Trials during August and September 2000 included operation of a basic ISR and
communications payload consisting of a visual imager employing inexpensive
commercial cameras (one forward-looking and two side-looking), a radio-frequency
direction-finder, and a communications link. The last of these allowed the MTV,
running in shallow water off Newport, to transmit imagery to the submarine USS
Providence docked at Groton. In return, the SSN was able to control the UUV's
sensors.
Testing of the MTV during 2001 included operation of a thermal imager provided
by Threshold Unlimited, a SenSyTech Bobcat radar intercept receiver, a bottom
bathymetric mapping package for 'non-traditional' navigation, and a modified
commercial wireless Ethernet link able to handle data at 11Mb/s. The MTV has
also deployed REMUS mini-UUVs from its wingtips.

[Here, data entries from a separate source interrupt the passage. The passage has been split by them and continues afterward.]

Computed values

crystal & space group & system & theory & remark & result \\
\hline
La$_{3}$Sc & - & (0001)-oriented film, roughly 8 angstroms thick & LDA & - & lattice parameter along the a axis 7.013 Å; ⟨d$_{NN}$⟩ 3.356 Å; height difference Δz between the highest and lowest atoms 5.567 Å \\
A-type La$_{2}$O$_{3}$ & - & Ba substitutional on La, on 1 of 12 sublattice sites & MACE-MPA-0 (machine-learned potential) & - & substitutional energy 2.9 eV \\
(010) RbKRe$_{4}$As$_{4}$ surface & C2/m & thickness t = 4.0 Å & PBEsol & - & vacuum work function 4.1 eV \\
(311) fcc Ru surface & - & thickness t = 11.5 Å & optB88-vdW & doubtful: it includes the strain energy of another functional's geometry & surface energy σ 3.1 J m-2 \\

We ran PET-OMat-S (machine-learned potential) on MoPt4Ni3 (I4/mmm) (at 1.5 GPa) and found that its volume per atom is 14 Å^3/atom. We ran DFT-HSE06 on t-HfO<sub>2</sub> (uniaxial strain ε = -1.6% along [110]) and found that its volume per atom is 11 Å^3/atom. In the lab, unstrained HfO2 (P21/c) shows a volume of 11.53 Å³/atom (diffraction). When Pt<sub>7</sub>MnSi<sub>2</sub> (I4/mmm, tetragonal) (uniaxial strain ε = -2% along [001]) is calculated with DFT-PBEsol, the average lateral strain is 0.727 %. We ran r2SCAN+rVV10 on MoMn<sub>2</sub>N (P-6m2, hexagonal) and found that its electronic density of states near the Fermi level (within about 0.2 eV) is 0.733 states/eV per atom, its mean Fermi velocity ⟨v<sub>F</sub>⟩ is 2.707 10⁵ m/s, its near-E<sub>F</sub> spin polarization is -10.89 % and its largest atomic spin magnetic moment is 2.066 Bohr magnetons. We ran DFT (LDA) on Li<sub>8</sub>SF<sub>6</sub> (R-3, rhombohedral) and found that its calculated electronic band gap is 4.7 eV. When AuF3 (C2/m) (on the lattice of CuF3) is calculated with r2SCAN+D3(BJ) (remark: doubtful: a missing or small moment may come from starting with too little spin, or none), the electronic density of states near the Fermi level (within about 0.2 eV) is 0.332 states/eV per atom. When GaAl4N5 (I4/m) (-1.5% uniaxial strain along [100]) is calculated with DFT-PBEsol, the directionally averaged hole effective mass (harmonic mean) is 0.606 mₑ, the strain energy per atom is 2.427 meV/atom and the uniaxial stress (+ tensile, − compressive) is -6.100 GPa. When CaRhO6Br (P312) (+2.4% biaxial strain in the (0001) plane) is calculated with BLYP, the volume per atom is 14 Å^3/atom. We ran GW (G₀W₀@HSE06) on AlNaSe<sub>2</sub> (I-42d, tetragonal) (lattice fixed to that of AgAlSe<sub>2</sub>) and found that its calculated electronic band gap is 5.1 eV. We ran DFT-r2SCAN on dhcp Al (P6<sub>3</sub>/mmc, hexagonal) (+0.75% (0001) biaxial strain) and found that its out-of-plane strain ε<sub>⊥</sub> for the (0001) orientation is -0.356 %. We ran SCAN on Ge4SSeTe2 (R3m) (ordered R3m structure with 30% unlike-atom pairs) (remark: doubtful: it includes the strain energy of another functional's geometry) and found that its ΔH<sub>f</sub> is -0.1 eV atom⁻¹. We ran DFT-r2SCAN on Co<sub>2</sub>RhIrTa<sub>4</sub> (Amm2, orthorhombic) and found that its electronic density of states near the Fermi level (within about 0.2 eV) is 0.849 states/eV per atom. We ran DFT-r2SCAN on CrCuO<sub>4</sub> (Cmcm, orthorhombic) (uniaxial strain ε = +0.8% along [100]) and found that its net spin moment is 0.2 μB/atom. When Ta8Co3NiAl12 (R-3m) (at 2.5 GPa) is calculated with DFT-r2SCAN, the volume strain ε<sub>V</sub> is -1.296 %. When B2 RuNb is calculated with PET-OMat-S (machine-learned potential), the volume per atom is 16 Å^3/atom. In experiments on it, the volume is 16.14 Å³/atom (diffraction). We ran TM on a free-standing 2D crystal of AmOBr (+0.75% in-plane biaxial strain) and found that its net spin moment is 2.0 μB/atom.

Computed values

## BH on the (211) surface of iridium precovered with 14.6 fluorine atoms per nm², supercell area of 1.09 nm²
rev-vdW-DF2 results
remark: the layer rearranges into a higher form than its reference, and a lower one may exist; the layer has a lower arrangement that the search missed
shortest B-Ir distance (adsorbate B, surface Ir): 2.10 Å
length of the B–H bond in the adsorbed state: 1.19 Å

Submarines will increasingly act as nodes within a network that also includes
other surface and underwater platforms, both fixed and mobile, which will
require sufficient communications bandwidth for them to function as an equal
player in joint and combined operations.
This demands a comprehensive fit of radio-frequency and acoustic communications
equipment for use in different tactical situations, including new capabilities
such as expendable buoys that accommodate modems for acoustic and satellite
communications.
USS Providence was the first boat to be fitted with the Submarine High Data Rate
(SubHDR) system, which it received in mid-2000. SubHDR, which replaces the
current periscope-mounted Navy EHF System, uses a significantly larger antenna
(the OE-562/BRC) and additional radio-room equipment to provide high bandwidth
(up to 256kb/s) for EHF transmission and reception. It also provides SHF
satellite communications and can receive the Global Broadcast Service. At the
other end of the frequency scale, the ELF On-Hull Antenna system is intended to
provide full access to ELF broadcasts, with a significant increase in
maneuverability and flexibility, while conducting stealthy operations at depth
in littoral waters.
In April 2000, a prototype Submarine Super High Frequency (SHF) Phased Array
Antenna demonstrated two-way communication over the Defense Satellite
Communications System, using an electronically scanned phased-array antenna that
is designed for use in submarines. Data rates of up to 256kb/s were achieved by
the array, which incorporates the first transmit/receive modules derived from
DARPA's High Density Microwave Packaging technology.
NUWC's Communication at Speed And Depth program is examining technology
developed by industry, including that funded by DARPA, in the areas of buoyant
cable systems, towed bodies and tethered arrangements. Equipment under study
includes the BAE Systems AVXD antenna, which can handle a wide variety of
traffic, as a potential back-up to the present BR-34 or OE-538 aboard Los
Angeles-class SSNs. DARPA has directed the Massachusetts Institute of
Technology's Lincoln Laboratory to demonstrate an advanced UHF Buoyant Cable
Antenna (BCA) that will fit within space now occupied by the OE-315 BCA. The
Retrievable Tethered Optical Fibre (RTOF) buoy developed in the UK is a
candidate for UHF, SHF, ESM and video links."
Hope you enjoyed it. Now "Drink your dolphins."